Last season his fitness was there to see. He rarely looked tired, despite a massive jump in playing time, and a bigger role in the offence. He played longer and longer stints as the season went on. Instead of playing 40-45 minutes a game, Tapine played more than 55 minutes 10 times. In big games he was trusted even more, such as when he cracked 66 minutes as the Raiders had to go the full 80 to beat the Storm in the semi-final, or 68 minutes in the wind and rain at Wollongong when Canberra were again trying to hold to their season. He was there so often in 2022, hard carry after hard carry, multiples on a set, and always the fail safe when things weren’t moving how they should.
There will be times he’ll be needed to play such big minutes again, particularly with the Raiders losing some critical middle depth over the last twelve months. Making that even more difficult is the World Cup shortened pre-season. That he recognises the physical challenge is half the battle (the other half comes down to the work of conditioning coach Josh Strahorn). If he’s going to perform at anything close to last year’s level, big minutes are likely a necessity again.
But more than just minutes it was leadership that Tapine used to drag Canberra out of the muck. In a situation where many have responsibility, it’s easy for that diffusion to bring out the worst, or least active, in people. We saw it the year before when as the leadership structure in the side fell apart, there was a vacuum. The team still wanted to win, but there was no one to turn it around and point them in the right direction. Faced with the same situation in 2022, Tapine knew to take action. He carved himself a bigger role within the side, taking more carries, more responsibility for making sure the Raiders got up the other end. It was perfect.
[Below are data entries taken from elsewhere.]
Relaxed structures: P4/mmm TiAl(101) on P63/mmc Co(0001)

3 cells of TiAl(101) on 8 of Co(0001), with [10-1] along [11-20]; the film is strained by +1.5% and −0.1% in the plane and −0.2% along its normal. The learned potential PET-MAD placed the film on the substrate, for up to three pairs of terminations. DFT then relaxed up to 6 Å on each side of the interface, with the rest of the substrate held and the rest of the film rigid, and the same atoms of each slab alone.

The interface (15 Al, 48 Co and 15 Ti atoms), relaxed in r2SCAN+rVV10:
78
Lattice="4.9325 0 0 0 8.5434 0 0 0 34.56" pbc="T T F"
Co 0 1.424 6.627
Co 2.466 1.424 6.627
Co 1.233 3.56 6.627
Co 3.699 3.56 6.627
Co 0 5.696 6.627
Co 2.466 5.696 6.627
Co 1.233 7.831 6.627
Co 3.699 7.831 6.627
Co 1.233 0.712 8.628
Co 3.699 0.712 8.628
Co 0 2.848 8.628
Co 2.466 2.848 8.628
Co 1.233 4.984 8.628
Co 3.699 4.984 8.628
Co 0 7.119 8.628
Co 2.466 7.119 8.628
Co 0 1.424 10.63
Co 2.466 1.424 10.63
Co 1.233 3.56 10.63
Co 3.699 3.56 10.63
Co 0 5.696 10.63
Co 2.466 5.696 10.63
Co 1.233 7.831 10.63
Co 3.699 7.831 10.63
Co 1.232 0.703 12.589
Co 3.699 0.713 12.592
Co 0.001 2.845 12.592
Co 2.458 2.844 12.595
Co 1.232 4.982 12.592
Co 3.696 4.967 12.592
Co 2.466 7.112 12.587
Co 4.924 7.114 12.588
Co 0.029 1.428 14.649
Co 2.483 5.695 14.647
Co 4.912 5.701 14.631
Co 1.218 7.81 14.637
Co 3.68 7.865 14.646
Co 2.442 1.423 14.655
Co 3.679 3.502 14.665
Co 1.212 3.596 14.657
Co 1.242 0.61 16.612
Co 3.716 0.839 16.595
Co 3.712 4.901 16.579
Co 1.239 5.097 16.604
Co 2.479 7.13 16.611
Co 4.838 7.128 16.581
Co 0.019 2.864 16.68
Co 2.375 2.863 16.655
Al 1.044 7.125 18.707
Ti 3.469 8.526 18.746
Al 0.989 1.519 18.786
Ti 3.486 2.855 18.794
Al 0.988 4.204 18.785
Ti 3.473 5.74 18.753
Ti 1.846 0.012 21.039
Ti 1.845 5.707 21.048
Al 4.319 1.422 21.056
Ti 1.849 2.859 21.081
Al 4.319 4.296 21.06
Al 4.327 7.127 21.055
Ti 0.259 0.007 23.36
Al 2.725 1.431 23.36
Ti 0.259 2.855 23.36
Al 2.725 4.279 23.36
Ti 0.259 5.702 23.36
Al 2.725 7.126 23.36
Ti 3.592 0.004 25.64
Ti 3.592 2.852 25.64
Ti 3.592 5.7 25.64
Al 1.127 1.431 25.664
Al 1.127 4.279 25.664
Al 1.127 7.127 25.664
Ti 1.99 0.004 27.906
Ti 1.99 2.852 27.906
Ti 1.99 5.7 27.906
Al 4.476 1.426 28.028
Al 4.476 4.274 28.028
Al 4.476 7.122 28.028

The strained slab of P4/mmm TiAl(101) alone (15 Al and 15 Ti atoms), relaxed in r2SCAN+rVV10:
30
Lattice="4.9325 0 0 0 8.5434 0 0 0 22.4" pbc="T T F"
Al 0.939 1.433 6.54
Al 0.939 4.281 6.539
Al 0.939 7.129 6.539
Ti 3.427 0.009 6.659
Ti 3.427 2.858 6.659
Ti 3.427 5.705 6.659
Ti 1.833 0.01 8.903
Al 4.305 1.434 8.893
Ti 1.833 2.858 8.903
Al 4.305 4.282 8.893
Ti 1.833 5.706 8.903
Al 4.305 7.13 8.893
Ti 0.243 0.011 11.199
Al 2.709 1.435 11.199
Ti 0.243 2.859 11.199
Al 2.709 4.283 11.199
Ti 0.243 5.707 11.199
Al 2.709 7.13 11.199
Ti 3.576 0.009 13.479
Al 1.111 1.435 13.503
Ti 3.576 2.856 13.479
Al 1.111 4.283 13.503
Ti 3.576 5.704 13.479
Al 1.111 7.131 13.503
Ti 1.974 0.008 15.744
Ti 1.974 2.856 15.744
Ti 1.974 5.704 15.744
Al 4.461 1.43 15.866
Al 4.461 4.278 15.866
Al 4.461 7.126 15.866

In his discussion with the Canberra Times, Taps pointed to the importance of being trusted with the leadership of the Maori All-Star side as a big part of building his confidence. Perhaps it was. But Tapine always had that Ricky Ponting vibe of a person empowered, not burdened, by leadership. It’s another lever Coach Stuart should pull this season. With current captains Elliott Whitehead and Jarrod Croker no longer guaranteed to play the full 80 any particular week, and the other option, Jack Wighton, is the kind of guy who might have to be reminded he’s in charge, Tapine’s leadership is central to the Raiders’ success. It’s hardly a revelatory idea, but there would be an obvious benefit for him to be given the captain’s arm band this season alongside Whitehead.
After all, if Tapine is going to be required to single-handedly restart the season again, we may as well make his importance official.